**WHAT YOU HAVE TO DO**
Everything from the first line of the records to the line containing "SevenNet-l3i5 (machine-learned potential)", inclusive, is to be extracted exactly, and nothing more.

**MATERIAL PROVIDED**
Calculated properties

SevenNet-l3i5 (machine-learned potential) run on ZnSc2Zr (P4/mmm, tetragonal) finished: formation enthalpy = -0.16 eV per atom
rigid-ion Morse (force field) run on SiO2 (silicon dioxide) (I4_1/amd, tetragonal) (remark: doubtful: it relaxed to a cell whose proportions differ from the given one's by over 8%) finished: relative energy vs. the P41212 polymorph = 213.6 meV per atom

Q: What does DFT-PBEsol give for S on Ru's site in RuAl in Pm-3m (remark: not checked against measurements)?
A: The formation energy relative to that of S's most stable site (extreme Ru-rich limit, where a native defect costs no energy) is 2.53 eV, the formation energy relative to that of S's most stable site (extreme Al-rich limit, where a native defect costs no energy) is 0.26 eV and the formation energy relative to that of S's most stable site (chemical potentials midway between their two extremes) is 1.39 eV.

Q: What does DFT-r2SCAN give for interstitial sulfur (S_i) in Mo in Im-3m (remark: not checked against measurements; may not be converged with the cell's size)?
A: The formation energy relative to that of S's most stable site is 2.46 eV.

Task: estimate the DFT-r2SCAN result for substitutional sulfur (SAg) in Ag in Fm-3m (remark: not checked against measurements).
Answer: formation energy relative to that of S's most stable site 0.00 eV

Task: estimate the RPBE result for interstitial S in Ru in P63/mmc (remark: not checked against measurements).
Answer: formation energy relative to that of S's most stable site 1.80 eV

Task: estimate the DFT-r2SCAN result for interstitial S in Al3Sc in Pm-3m (remark: not checked against measurements; a host atom left its site as it relaxed; may not be converged with the cell's size).
Answer: formation energy relative to that of S's most stable site (extreme Al-rich limit, where a native defect costs no energy) 1.73 eV, formation energy relative to that of S's most stable site (extreme Sc-rich limit, where a native defect costs no energy) 2.12 eV and formation energy relative to that of S's most stable site (chemical potentials midway between their two extremes) 1.69 eV

Q: What does DFT-PBEsol give for S on W's site in W in Im-3m (remark: not checked against measurements)?
A: The formation energy relative to that of S's most stable site is 0.00 eV.

Q: What does RPBE give for S on Al's site in NiAl in Pm-3m (remark: not checked against measurements)?
A: The formation energy relative to that of S's most stable site (extreme Ni-rich limit, where a native defect costs no energy) is 0.00 eV, the formation energy relative to that of S's most stable site (extreme Al-rich limit, where a native defect costs no energy) is 0.92 eV and the formation energy relative to that of S's most stable site (chemical potentials midway between their two extremes) is 0.01 eV.

Task: estimate the DFT-PBEsol result for off-center S on the Ti site in Si2 Ti1 in Fddd (axes labelled so that c > b > a) (remark: not checked against measurements).
Answer: formation energy relative to that of S's most stable site (extreme Ti-rich limit, where a native defect costs no energy) 5.65 eV, formation energy relative to that of S's most stable site (extreme Si-rich limit, where a native defect costs no energy) 0.36 eV and formation energy relative to that of S's most stable site (chemical potentials midway between their two extremes) 3.00 eV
formula & symmetry & system & theory & remark & result & observed \\
\hline
H2 La1 O4 Yb1 & Pm & - & r²SCAN & 4f levels left out & calculated band gap 4.32 eV & - \\
Mg2CdO3 & C2/c & - & MACE-MPA-0 (machine-learned potential) & - & volume 11.1 Å³ per atom & - \\
beta-cristobalite-type germanium oxide & I-42d & (110) surface plane, 5.4-Å-thick slab & PBEsol & - & surface energy 1.51 J/m² & - \\
beta-NaFeO2-type zinc germanium dinitride & - & Au substitutional on Zn, site fraction 1/8 & MS0 & - & net spin moment of the cell 1 μB; largest spin moment on one atom 0.335 μB & - \\
Al5 Sc2 Zr1 & I4/mmm & neutral Zr vacancy, 32 atoms per supercell & HSE06 & - & density of states within about 0.4 eV of the Fermi level 0.359 states/eV per atom & - \\
Ag1 Mg1 Pd1 Zr1 & F-43m & (110) surface plane, 4.6-Å-thick slab & LDA & doubtful: it includes the strain energy of another functional's geometry & surface energy 1.50 J/m² & - \\
Fr2CuF5 & P4/mmm & - & TASK & - & density of states within about 0.4 eV of the Fermi level 0.281 states/eV per atom; spin polarisation near the Fermi level 48.56 %; largest spin moment on one atom 1.000 μB & - \\
ScZr2Au6 & C2/m & (100) surface, 8.6 Å film & r²SCAN & - & density of states within about 0.2 eV of the Fermi level 0.544 states/eV per atom & - \\
V2CGe & P63/mmc & (11-20) surface, 7.4 Å film & HSEsol & - & calculated band gap 0.00 eV & bulk V2CGe (MAX phase, P63/mmc): band gap = 0 eV (a metal, no gap) \\
Al5 La1 Rh1 & P4/mmm & neutral La vacancy, 28 atoms per supercell & r²SCAN & - & mean outward shift of the defect site's first shell of neighbours -0.153 Å; largest shift of a host atom 0.199 Å & - \\
TiPt4Se8Te2 & P3m1 & neutral Te vacancy (site 1 of 2), 45-atom cell, from the pure elements & r2SCAN+D3(BJ) & - & formation energy 1.58 eV & - \\
Pb1 S1 Se1 Sn1 & P2/m & neutral Sn-on-S antisite defect, 32-atom cell, chemical potentials of the pure elements & PET-MAD-S 1.6 (machine-learned potential) & - & formation energy 2.14 eV & - \\
CaFe2SiP & I4mm & (100) surface, 7.7 Å film & r²SCAN & doubtful & work function 3.98 eV & - \\
NiAuIn2 & P-3m1 & (11-20) surface, 4.2 Å film & HSE06 & - & calculated band gap 0.00 eV & - \\
Ba2 Ga6 Pd1 Pt1 & R-3m & (11-20) surface plane, 6.5-Å-thick slab & WC & doubtful: it includes the strain energy of another functional's geometry & surface energy 0.90 J/m² & - \\
Al1 Ga2 Hf1 Ni1 Ru2 Ti2 & Amm2 & - & PET-OMat-S (machine-learned potential) & - & shear modulus (Hill average) 53.09 GPa; Young's modulus (Hill average) 142.3 GPa; highest zone-centre vibration of the computed cell 330.2 cm⁻¹; energy of mixing from Ti3Ru2NiGa2Al and Hf3Ru2NiGa2Al in the Amm2 structure 11.54 meV/atom; Poisson's ratio (Hill average) 0.341; longitudinal speed of sound in a polycrystal 5.115 km/s & - \\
Computed values

r²SCAN+rVV10 predicts that the band of the symmetric C-H stretch of CH3 bonded to C (3 modes per cell) at the reacting site after the step Si-H* + Hf(NEtMe)4 → Si-Hf(NEtMe)3* + HNEtMe on Si(111) with each topmost Si atom capped by a single H (simulation cell of 1.2 nm²) (remark: not checked against measurements; this method's intensities are noisy on Si and Ge, and weak ones by twofold or more; the product may have lower forms) has an infrared intensity (per cell, field normal to the surface) of 0.0 km/mol.

r²SCAN+rVV10 predicts that the band of the O-H stretch of weakly hydrogen-bonded OH bonded to two Al (mixed with the O-H stretch of hydrogen-bonded OH bonded to two Al; one mode per cell) at the reacting site after the step O-H* + MoF6 → O-MoF5* + HF on hydroxylated α-Al2O3(0001), with 15.3 bridging OH per nm² (1.4 nm² cell) (remark: not checked against measurements; the product may have lower forms) has an infrared intensity (per cell, field normal to the surface) of 56 km/mol.

DFT-PBEsol predicts that the band of the bend of SiH bonded to two Cl and O (the lower in wavenumber of 2 such; one mode per cell) at the reacting site after the step O-H* + SiHCl3 → O-SiHCl2* + HCl on amorphous SiO₂ surface with 4.1 OH groups per nm² (simulation cell of 1.5 nm²) (remark: not checked against measurements; one small patch, and a learned potential made the glass; the product may have lower forms; rough, from few k-points) has an infrared intensity (per cell, summed over both in-plane directions) of 74 km/mol.

DFT-PBEsol predicts that the band of the torsion of OH bonded to Hf (mixed with the Hf-O stretch of OH bonded to Hf; one mode per cell) at the reacting site before the step OH* + EtSH → SEt* + H2O on (-111) facet of monoclinic HfO₂ hydroxylated to 2.3 terminal and 2.3 bridging OH sites per nm² (simulation cell of 1.3 nm²) (remark: not checked against measurements; rough, from few k-points) has an infrared intensity (per cell, summed over both in-plane directions) of 41 km/mol.

DFT-PBEsol predicts that the band of the N-C stretch of CH3 bonded to N (mixed with the skeletal bend at Hf bonded to three N and O; N-C stretch of CH2 bonded to C and N; the higher in wavenumber of 2 such; 3 modes per cell) at the reacting site after the step O-H* + Hf(NEtMe)4 → O-Hf(NEtMe)3* + HNEtMe on Ge(100)-(2×1), with one OH and one H on each dimer, and every OH on the same side of the row (1.3 nm² cell) (remark: not checked against measurements; the product may have lower forms; rough, from few k-points) has an infrared intensity (per cell, summed over both in-plane directions) of 140 km/mol.

r²SCAN+rVV10 predicts that the band of the symmetric C-H stretch of CH3 bonded to N (2 modes per cell) at the reacting site after the step SiMe3(NMe2) → SiMe3* + NMe2* on bare AlN(10-10) (simulation cell of 0.9 nm²) (remark: not checked against measurements; the product may have lower forms) has an infrared intensity (per cell, field normal to the surface) of 13 km/mol.

rev-vdW-DF2 predicts that the band of the rock of NH2 bonded to two Si (one mode per cell) at the reacting site before the step N-MoF5* + N2H4 → N-MoF4(NHNH2)* + HF (earlier: MoF6 binds at N-H and loses F as HF; one surface proton had also moved) on β-Si3N4(0001) with 6.0 NH2 and 6.0 NH per nm² (1.5 nm² cell) (remark: not checked against measurements; less sure, as it couples to atoms that were held) has an infrared intensity (per cell, field normal to the surface) of 1.6 km/mol.

DFT-PBEsol gives the band of the twist of NH2 bonded to two Ru (one mode per cell) at the reacting site after the step NH3 → NH2* + H* (NH3 dissociates at a bond to H) on bare Ru(0001) (1.0 nm² cell) (remark: not checked against measurements; the product may have lower forms) an infrared intensity (per cell, field normal to the surface) of 0.0 km/mol.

Computed values

SCAN predicts that rock-salt YBi (Fm-3m) has an average volume per atom of 31 Å^3/atom. LDA predicts that Cd4SSe2Te (P3m1) has a lowest optical-branch frequency at the BZ center (negative for an imaginary mode) of 20.62 cm⁻¹. PET-OMat-S (machine-learned potential) predicts that Zn3SSeTe (P3m1) has a GH of 25.77 GPa, an aggregate Young's modulus Y (VRH) of 66.51 GPa, an elastic constant C11 of 88.14 GPa, an elastic constant C12 of 37.68 GPa, an elastic constant C13 of 30.19 GPa and an elastic constant C33 of 103.9 GPa. AM05 gives SiO2 (C2/c) (+0.8% biaxial strain in the (010) plane) (remark: doubtful) a hole effective mass (harmonic mean over directions) of 2.012 mₑ.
Simulation summary

Crystal, Symmetry, System, Functional, Remark, Result
Hf3CsN4, P6_3/mmc, -, r²SCAN, -, total magnetic moment per atom 0.00 μB/atom
AgNa7Te4, P-43m, -, r2SCAN+rVV10, -, G-modulus 12 GPa; tensile modulus 32 GPa
LaTaO4 (lanthanum tantalate), C2/c, -, r²SCAN, -, volumetric mass density 7.70 g/cm^3; E_compound − E_competing phases 7 meV per atom; E_coh per atom 7.37 eV/atom
ScBS3, R-3, -, r²SCAN, -, total magnetic moment per atom 0.00 μB/atom
Li2SnO3 (lithium stannate), Immm, -, r²SCAN, -, atomic volume 9.6 Å^3/atom
GeSi, R-3m, (0001) surface, r²SCAN, -, VBM depth below vacuum 4.95 eV
FeTi2TaO8, Pmma, -, r2SCAN+U, -, atomic volume 12.0 Å^3/atom
Al18Ir4Ba2H, Amm2, no spin, r²SCAN, -, atomic volume 18.8 Å^3/atom
AlMn2O6, Cmmm, -, r²SCAN, -, volumetric mass density 4.73 g/cm^3; E_compound − E_competing phases 84 meV per atom; E_coh per atom 5.19 eV/atom; density of states at the Fermi level 0.31 per eV per atom
Nb2KO4, Pmmn, -, r²SCAN, -, calculated VBM–CBM gap 0.00 eV
Al4CuIr3, Im-3m, -, r²SCAN, -, formation energy per atom -0.83 eV/atom
(CO2)(SO2F2), P-421m, (210) surface, r2SCAN+rVV10, -, γ_surf 0.12 J/m2
Co7PtAs16O48, C2/m, -, r2SCAN+U, -, volumetric mass density 5.89 g/cm^3; E_compound − E_competing phases 23 meV per atom
Zr4Ge3Si5, I-4m2, (1 0 5) surface plane, r²SCAN, -, γ_surf 1.38 J/m2
SnCoMn2Ti4, R-3m, (01-12) surface plane, r²SCAN, -, γ_surf 1.73 J/m2
GdY17FeGa5O36, Cm, -, r²SCAN, the magnetic order is undecided, total magnetic moment per atom 0.03 μB/atom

First-principles data

| compound | system | theory | remark | quadrupole coupling C_Q of ¹⁷O [MHz] | field-gradient asymmetry η |
|---|---|---|---|---|---|
| InGaZnO$_4$ in the amorphous state | O atom (neighbours Ga at 1.81 Å (which has 4 O), Zn at 1.97 Å (5 O), In at 2.10 Å (5 O); 3.6 Å from the defect) at interstitial H (charge -1; as H on metal; nearest metals Ga at 1.6 Å, Zn at 1.7 Å, In at 2.9 Å, Zn at 3.0 Å and Zn at 3.5 Å) | LAK on r2SCAN geometries | such values missed their lab check; a learned potential made the glass; usually not the lowest form at this charge; includes a lasting rearrangement of the glass | -3.36 | 0.78 |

Simulation summary

GSFE-curve midpoint (u/b = 0.5, b = 1/6[11-2]) on (111) in random fcc Ag0.75Pd0.25, segregation not included by PBEsol on r²SCAN geometries (remark: not checked against measurements) => generalized stacking fault energy 150 mJ/m²
the midpoint of the slip by 1/6[11-2] on (111) in a random fcc Cu0.917Al0.083 alloy, without segregation by PBEsol on r²SCAN geometries (remark: not checked against measurements) => generalized stacking fault energy 162 mJ/m²
GSFE-curve midpoint (u/b = 0.5, b = 1/6[11-2]) on (111) in random fcc Cu0.833Ga0.167, segregation not included by PBEsol on r²SCAN geometries (remark: not checked against measurements) => generalized stacking fault energy 133 mJ/m²
random bcc W0.5Mo0.5 at a shear displacement of b/2 on the (110) plane (b = 1/2[1-11]), segregation not included by r2SCAN (remark: not checked against measurements) => generalized stacking fault energy 1759 mJ/m²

| formula | space group | case | functional | remark | ¹¹⁵In isotropic hyperfine constant [MHz] | anisotropic ¹¹⁵In hyperfine interaction constant b (A∥ = a + 2b) [MHz] |
|---|---|---|---|---|---|---|
| bixbyite In2O3 | Ia-3 | Ca on In's site, charge +1, spin 1, on the In site with 6 O at a mean 2.18 Å, about Ci symmetry, nucleus: In with 5 O at 2.08 to 2.21 Å, 2.55 Å from the atom with the most spin, mean of 2 alike | PBEsol on HSE06 geometries | a lower, rearranged state exists; the isotropic part lacks core polarization | -59.3 | -0.79 |
| InGaZnO4 | P2/m | complex formed by a H interstitial and a Ga vacancy, Ga and Zn ordered in rows, charge -1, spin 1/2, about C1 symmetry, nucleus: In with 6 O at 2.12 to 2.26 Å, 4.76 Å from the atom with the most spin | HSE06 | this charge is never the stable one; the isotropic part lacks core polarization | -12.3 | 0.38 |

Calculated properties

Crystal; Space group; Case; Theory; Result; experimental value
CsOH·3H2O; #14; neutral V_O; r2SCAN+rVV10; change in net magnetic moment per vacancy 0.00 Bohr magnetons; -
PbS; Cmcm; -; r2SCAN+rVV10; "ρ 7.70 g/cm³; ΔE vs. competing phases 19 meV per atom; cohesion energy 3.74 eV per atom"; "PbS (NaCl type, Fm-3m): cohesive energy = 135.9 kcal/mol; PbS (cubic, Fm-3m): density = 7.5 g/cm³"
Li2PtS2; Cmc21; -; rev-vdW-DF2; volume 16.3 A^3/atom; -
HgMgO2; #166; -; r2SCAN; volume 13.3 A^3/atom; -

[hybrid DFT (HSE06)] KBe2NpBr8 (space group R-3, rhombohedral): calculated least direct gap = 3.78 eV
[hybrid DFT (HSE06)] Bi2CoAlO6 (space group R3, rhombohedral): calculated least direct gap = 3.34 eV, calculated band gap with spin-orbit coupling = 3.07 eV
[hybrid DFT (HSE06)] NdY2In3Se6 (space group C2/m, monoclinic) (remark: 4f levels left out): calculated least direct gap = 1.64 eV
[hybrid DFT (HSE06)] CaNi2O4 (space group P-1, triclinic): calculated least direct gap = 2.70 eV
[hybrid DFT (HSE06)] KAsS3 (space group P2_1, monoclinic): calculated least direct gap = 2.71 eV, calculated band gap with spin-orbit coupling = 2.63 eV
[hybrid DFT (HSE06)] PbAc2CoO6 (space group P2_1/c, monoclinic): calculated least direct gap = 2.16 eV, calculated band gap with spin-orbit coupling = 2.17 eV
[hybrid DFT (HSE06)] RbLa9Ir4O24 (space group I4/m, tetragonal): calculated least direct gap = 1.45 eV
[r²SCAN+rVV10] NaTl2YCl6 (space group R-3, rhombohedral): calculated least direct gap = 4.51 eV, calculated band gap with spin-orbit coupling = 4.26 eV
[hybrid DFT (HSE06)] Cs2CoU3O12 (space group R-3m): calculated least direct gap = 2.34 eV, calculated band gap with spin-orbit coupling = 1.94 eV
[r²SCAN+rVV10] NaAgZn2Br6 (space group C2/c): calculated least direct gap = 2.71 eV
[r²SCAN+rVV10] C8H13NO6 (space group P2_1, monoclinic): calculated least direct gap = 3.05 eV
[hybrid DFT (HSE06)] ScMoO4 (space group Pbcn, orthorhombic): calculated least direct gap = 1.53 eV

Formula, Symmetry, System, Method, Formation energy [eV]
Sc5InN6, "C2/m, no. 12", "neutral missing N atom (V_{N}) (next to 1 In and 5 Sc), pure-element reservoirs, 24-atom supercell", r²SCAN+rVV10+SOC, 3.62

First-principles data

rVV10 predicts that monoclinic In2Te5 [C2/m] (uniaxial strain ∥ [010]: +2.25%) has a lowest optical phonon frequency at Γ (imaginary shown as negative) of 31.85 cm-1.
r²SCAN predicts that orthorhombic Cd3S2Se [Imm2] has a mean atomic volume of 26.5 Å3/atom.
MACE-MPA-0 (machine-learned potential) gives orthorhombic HfS2 [Pca2_1] a formation energy from the elements of -1.40 eV per atom.
DD-r²SCANH gives SrZn2F6 [C2/m] (+1.2% biaxial strain in the (001) plane) a theoretical band gap Eg of 10.61 eV.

Computed values

Mg₂Sn₂S₃Se (#166) was studied in PET-OMAD-S (machine-learned potential) (remark: without LO-TO splitting), where its highest optical phonon frequency at Γ equals 329 cm-1.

DFT results

## Ge1 Sn1 (P6_3/mmc, no. 194)
PET-MAD-S 1.6 (machine-learned potential) results
remark: doubtful: it relaxed to a cell whose proportions differ from the given one's by over 8%
structural energy difference relative to the I-4m2 form: 43.85 meV/atom

## Ge1 S4 Sb2 (R-3m, no. 166)
DFT-LDA results
remark: doubtful: it includes the strain energy of another functional's geometry
structural energy difference relative to the I-4m2 form: 124.2 meV/atom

Computed values

With HSE06, we obtain for V2O5 in Pnma a calculated least direct gap of 3.39 eV, a density of 2.82 g/cm³ and an energy above competing phases of 9 meV/atom. As measured, V2O5 (Pmmn) has a smallest direct gap of 2.3 eV (powder, diffuse reflectance) and a density of 3.4 g/cm³ (given as relative density).
With HSE06, we obtain for dialuminum tritelluride in P61 a calculated least direct gap of 2.24 eV. As measured, Al2Te3 (hexagonal, P63mc) has a band gap of 2.3 eV.
Calculations on Sc2S3 in C2/m with HSE06 yield a calculated least direct gap of 2.66 eV. Experimentally, Sc2S3 (Fddd) has a band gap of 2.8 eV.
Calculations on rhombohedral praseodymium orthoaluminate with HSE06 (remark: 4f levels left out) yield a calculated least direct gap of 5.51 eV.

K2TaNbO6 (I4mm, #107) was studied in r2SCAN, where its mixing enthalpy with respect to P4mm KNbO3 and P4mm KTaO3 equals 2.522 meV per atom.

Computed values

When the (001) surface of AuTeI in P21/c (14.3 Å film) is calculated with r2SCAN meta-GGA, the surface energy is 0.19 J/m2.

Compound & Symmetry & Functional & Remark & Result \\
\hline
NiPt15Zn4 & No. 123 & r2SCAN meta-GGA & - & magnetization M 0.00 μB per atom \\
VMnCoGa & No. 215 & r2SCAN meta-GGA & metallic, and in good metals electrons carry most of the heat & B/G 1.00; P-wave velocity VP 5.33 km s⁻¹; shear-wave speed cs 3.49 km s⁻¹; average acoustic velocity 3.82 km s⁻¹; T_Debye 493 K; κph,min 1.3 W/m·K \\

DFT results

| Compound | Symmetry | System | Theory | Mean electron effective mass [m_e] |
|---|---|---|---|---|
| orthorhombic LaLuS3 | Pnma | - | r²SCAN | 1.15 |
| M-type LuTaO4 | C2/c | -1% biaxial strain in the (001) plane | HSE | 1.43 |
| tetragonal LuBiO4 | I41/amd | - | r²SCAN | 0.23 |
| orthorhombic Cs2ZnClI3 | Immm | lattice parameters set to Cs2CdClI3 values | HSE | 0.48 |
| rhombohedral Mg2LaBiO6 | R3 | - | MS0 | 0.56 |
| orthorhombic Tl2O2ClBr | Pmm2 | - | vdW-DF-C09 | 0.23 |
| monoclinic LuCuSSe | C2/m | - | r²SCAN | 0.94 |
| hexagonal ScAl3C3 | P63/mmc | - | HSE12s | 0.36 |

Simulation summary

- In3GaAl2Sb6 in P3m1, neutral indium monovacancy (site 1 of 3), 36-atom cell: DFT (r2SCAN) (remark: doubtful: the moment doesn't fit the electron count, so bands are partly filled on this k-mesh) calculated E_LUMO − E_HOMO 0.000 eV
DFT results

HfZr<sub>2</sub>NiIr<sub>2</sub>Ga<sub>3</sub> (space group Amm2, no. 38); r²SCAN; optical reflectivity R at 450 nm: 51 %; optical reflectivity R at 550 nm: 47 %; optical reflectivity R at 633 nm: 53 %; optical reflectivity R at 650 nm: 53 %
Y<sub>6</sub>NS<sub>5</sub> (space group C2/m, no. 12); r²SCAN; optical reflectivity R at 450 nm: 19 %; optical reflectivity R at 550 nm: 56 %; optical reflectivity R at 633 nm: 72 %; optical reflectivity R at 650 nm: 74 %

DFT results

PdPtNi2Si4 (Pm) by optB86b-vdW (remark: doubtful: it includes the strain energy of another functional's geometry) => mixing energy relative to PtNiSi$_{2}$ and PdNiSi$_{2}$ in the P21/m structure 0.492 meV/atom
Ca2AuO2Br (R-3m) by WC => electron band mass 0.60 m_0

Calculated properties

When CuAg3Zn2Si2S8 (No. 1) (+1% [010] uniaxial strain) is calculated with r²SCAN, the theoretical bandgap energy is 1.68 eV.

**TASK SOLUTION**
Calculated properties

SevenNet-l3i5 (machine-learned potential) run on ZnSc2Zr (P4/mmm, tetragonal) finished: formation enthalpy = -0.16 eV per atom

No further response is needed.